I love clouds. I love the shapes the colors. I love them at all times of the day. I think they’re just magical. Here’s the thing, I just remembered another part of myself that’s been lost in the madness of my marriage. I’ve missed myself. I love gazing in the sky and being amazed with this world we live in. How could I have let some person take those things away from me? How did I let someone make me sad, scared, and lost. I’m one more step out of this darkness. I don’t hate my ex, not even close. He treated me like I was nothing but that was his problem. I am someone, I am wonderfully someone, and I am someone wonderful. How often I’ve let someone else make me feel like I am not. Not anymore (well not for long if they do…patterns are hard to break 😉).
It is a running conversation in my home about jealousy. Kids are notoriously mean and usually the unkind behavior is based on jealousy. I mean let’s face it, kids are little assholes; well a lot of them. My daughter is not. She doesn’t have it in her. She is all heart. My son, however, has the asshole kid thing going on at times. I love them exactly the same, don’t read that incorrectly, he just wasn’t blessed with the wisdom my young daughter is gifted with. But enough of that, the point is, tons of kids don’t encourage each other, congratulate each other or get excited for each other’s achievements.
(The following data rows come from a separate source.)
Computed values

According to SevenNet-l3i5+D3(BJ) (machine-learned potential), CdFO2Sb (space group P21/m, #11) (remark: without LO-TO splitting) has a highest Γ-point phonon frequency of 637 cm⁻¹.

At the PET-OMat-S (machine-learned potential) level, Ru3Cu2Si5 (space group R-3m) (remark: without LO-TO splitting) shows a highest Γ-point phonon frequency of 317 cm⁻¹.

According to EAM (force field), AuMoPt (space group Cmmm, #65) (remark: without LO-TO splitting) has a highest Γ-point phonon frequency of 179 cm⁻¹.

According to PET-OMat-S (machine-learned potential), Cd2Cu5S7 (space group R3m, #160) (remark: without LO-TO splitting) has a highest Γ-point phonon frequency of 324 cm⁻¹.

At the PET-MAD-S 1.6 (machine-learned potential) level, BGaMgSSe2Te (space group P1, #1) (remark: without LO-TO splitting) shows a highest Γ-point phonon frequency of 613 cm⁻¹.

At the MACE-MPA-0 (machine-learned potential) level, Bi2HgO4 (space group C2/m, #12) (remark: without LO-TO splitting) shows a highest Γ-point phonon frequency of 591 cm⁻¹.

According to r²SCAN, Sr2MgAl7 (space group P-4m2) (remark: without LO-TO splitting) has a highest Γ-point phonon frequency of 367 cm⁻¹.

According to SevenNet-0 (machine-learned potential), Sc4Pd3 (space group R-3m) (remark: without LO-TO splitting) has a highest Γ-point phonon frequency of 175 cm⁻¹.

At the GGA-PBEsol level, ordered CuS0.75Se0.25 (space group P-4m2, #115) (remark: without LO-TO splitting) shows a highest Γ-point phonon frequency of 322 cm⁻¹.

According to DFT-LDA, Bi2LuY (space group P4/mmm, #123) (remark: without LO-TO splitting) has a highest Γ-point phonon frequency of 164 cm⁻¹.

According to MACE-MPA-0 (machine-learned potential), BaPdZn3 (space group Pm-3m) (remark: without LO-TO splitting) has a highest Γ-point phonon frequency of 237 cm⁻¹.

According to PET-OMAD-S (machine-learned potential), a two-dimensional crystal of ordered GeSe0.5Te0.5 (-0.75% equibiaxial in-plane strain) (remark: without LO-TO splitting) has a highest Γ-point phonon frequency of 217 cm⁻¹.

At the EAM (force field) level, Ta3Co4Al (space group P4/mmm) (remark: without LO-TO splitting) shows a highest Γ-point phonon frequency of 317 cm⁻¹.

According to MACE-MPA-0 (machine-learned potential), Ga3Ru5 (space group Cmmm, #65) (remark: without LO-TO splitting) has a highest Γ-point phonon frequency of 214 cm⁻¹.

According to MACE-MPA-0 (machine-learned potential), O6TeW (space group Cmmm, #65) (remark: without LO-TO splitting) has a highest Γ-point phonon frequency of 921 cm⁻¹.

According to GGA-PBEsol, ordered MgSe0.125Te0.875 (space group Pmm2, #25) (remark: without LO-TO splitting) has a highest Γ-point phonon frequency of 288 cm⁻¹.

According to MACE-MPA-0 (machine-learned potential), NiO6VY2 (space group R-3, #148) (remark: without LO-TO splitting) has a highest Γ-point phonon frequency of 697 cm⁻¹.

According to HSE, MgZnS2 (space group P-4m2) (-0.75% biaxial strain in the (001) plane) (remark: without LO-TO splitting) has a highest Γ-point phonon frequency of 354 cm⁻¹.

At the PET-MAD-S 1.6 (machine-learned potential) level, Cu9NTe3 (space group Pm-3m, #221) (remark: without LO-TO splitting) shows a highest Γ-point phonon frequency of 201 cm⁻¹.

At the PET-OMat-S (machine-learned potential) level, WTaMoCo5 (space group Cm) (remark: without LO-TO splitting) shows a highest Γ-point phonon frequency of 266 cm⁻¹.

According to r²SCAN, Co2NbTi3 (space group P4/mmm, #123) (remark: without LO-TO splitting) has a highest Γ-point phonon frequency of 323 cm⁻¹.

According to MACE-MPA-0 (machine-learned potential), AlHf2N5TiW (space group Imm2, #44) (remark: without LO-TO splitting) has a highest Γ-point phonon frequency of 545 cm⁻¹.

At the GGA-PBEsol level, HfN3W2 (space group P21/m, #11) (remark: without LO-TO splitting) shows a highest Γ-point phonon frequency of 672 cm⁻¹.

At the r²SCAN level, IrSi2U (space group Immm, #71) (remark: doubtful; without LO-TO splitting) shows a highest Γ-point phonon frequency of 446 cm⁻¹.

At the PET-OMat-S (machine-learned potential) level, Pt3Rh (space group Pm-3m, #221) (+2.4% biaxial strain parallel to (001)) (remark: without LO-TO splitting) shows a highest Γ-point phonon frequency of 192 cm⁻¹.

According to PET-MAD-S 1.6 (machine-learned potential), SiSnTaZr (space group P3m1, #156) (remark: without LO-TO splitting) has a highest Γ-point phonon frequency of 437 cm⁻¹.

According to PET-OMat-S (machine-learned potential), CuF4Ge (space group C2/c, #15) (remark: without LO-TO splitting) has a highest Γ-point phonon frequency of 480 cm⁻¹.

At the PET-OMAD-S (machine-learned potential) level, LaPdIn (space group P-6m2) (remark: doubtful: it relaxed to a cell whose proportions differ from the given one's by over 8%; without LO-TO splitting) shows a highest Γ-point phonon frequency of 159 cm⁻¹.

At the GFN1-xTB (tight binding) level, Al6As7In2P (space group P3m1, #156) (remark: without LO-TO splitting) shows a highest Γ-point phonon frequency of 412 cm⁻¹.

At the PET-OMAD-S (machine-learned potential) level, AgAu2Sn4 (space group R-3m, #166) (remark: without LO-TO splitting) shows a highest Γ-point phonon frequency of 167 cm⁻¹.

At the GGA-PBEsol level, MgAu2SiSe4 (space group I-42m) (remark: without LO-TO splitting) shows a highest Γ-point phonon frequency of 383 cm⁻¹.

According to PET-OMat-S (machine-learned potential), AgCo3Cu3 (space group I4mm, #107) (remark: without LO-TO splitting) has a highest Γ-point phonon frequency of 246 cm⁻¹.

No, they insult each other or tell each other they can do things better which equals jealousy. My daughter is a determined little monster and she was determined to be a bad ass pull-up princess. She can do about 10 pull-ups on a good day, 4-5 on an average day, when she hasn’t been practicing. She did this in her PE class and she beat everyone. Did her classmates tell her, “way to go!” No way. Actually one told her she was a bragger and it broke her down a bit, hince the constant conversation about jealously in our home. I even asked if she was bragging, you know, “I did more than you” kind of thing, but she didn’t. She just told someone, after they asked, how many she did. This is only one example. It’s discussed numerous times weekly. My son is a video game expert, beats everyone and he’s only 6 and doesn’t get to play often. His sister encourages him, congratulates him being so awesome, but the neighborhood kids won’t play with him because they don’t want to lose to the youngest kid on the street. I get it. No one likes to lose.
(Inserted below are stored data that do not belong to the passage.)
- Fe1 Nb1 O6 Pb2 (space group P4/mmm): PBEsol electronic density of states near the Fermi level (within about 0.2 eV) 0.325 states/eV per atom, spin polarization near the Fermi level -48.32 %, max. atomic spin moment ms 2.938 μ_B; vs expt.: PbFe0.5Nb0.5O3 (alloy, rhombohedral perovskite, R3): ordered moment = 2.55 μB (polycrystal, for Fe, 4.2 K, neutron diffraction)
- La1 Mo2 V1 (space group P2/m), fixed HfVMo2 cell: r2SCAN electronic density of states near the Fermi level (within about 0.2 eV) 1.000 states/eV per atom, mean magnitude of the group velocity on the Fermi surface 3.267 10⁵ m/s
- Bi1 Se4 V1 (space group P-6m2): PBE+D3(BJ) electronic density of states near the Fermi level (within about 0.2 eV) 0.527 states/eV per atom, spin polarization near the Fermi level -7.73 %, max. atomic spin moment ms 0.993 μ_B
- CaAu2Cd (space group Fm-3m): LDA (VWN) electronic density of states near the Fermi level (within about 0.2 eV) 0.379 states/eV per atom, mean magnitude of the group velocity on the Fermi surface 9.321 10⁵ m/s
- Pt2NiIn (space group C2/m): rSCAN electronic density of states near the Fermi level (within about 0.2 eV) 0.683 states/eV per atom, mean magnitude of the group velocity on the Fermi surface 4.300 10⁵ m/s
- LaTiFe4Si4 (space group C2/m), +1.5% uniaxial strain along [010]: PBE electronic density of states near the Fermi level (within about 0.2 eV) 0.897 states/eV per atom, strain energy 1.325 meV atom⁻¹, applied uniaxial stress (σ > 0 for tension) 2.163 GPa
- Al4 Pt1 Rh1 (space group P4/mmm), [100] axis strained uniaxially by +4.5%: r2SCAN+rVV10 electronic density of states near the Fermi level (within about 0.2 eV) 0.383 states/eV per atom
- Cu1 O3 Pb1 Sr1 (space group Imm2): PBEsol electronic density of states near the Fermi level (within about 0.2 eV) 0.126 states/eV per atom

Kids and adults aren’t that different. Their MOs are. Jealous adults break others down, like my ex did to me. Like a lot of your spouses/significant others have done to you. I’m not sure why I allowed it so long. I mean they’re just little assholes like kids learning their way to navigate through this world. The difference is, lots of the kids realize that behavior isn’t appropriate or kind while these effers never did. Why the hell would someone want to break others down to make themselves feel better? They don’t feel better. I just know it. They just don’t want us to feel good. But you know what, they can suck it because I am happy! He didn’t steal that from me forever. It was just temporary and only because his words and actions were just so freaking heavy. They were like heavy slim that was constantly trying to push me down but I kept pushing through.
Now look at me! I’m looking at the clouds, going out on dates and not expecting anything from anyone but myself. Take me or leave me, your choice. I’ll still be here and happy.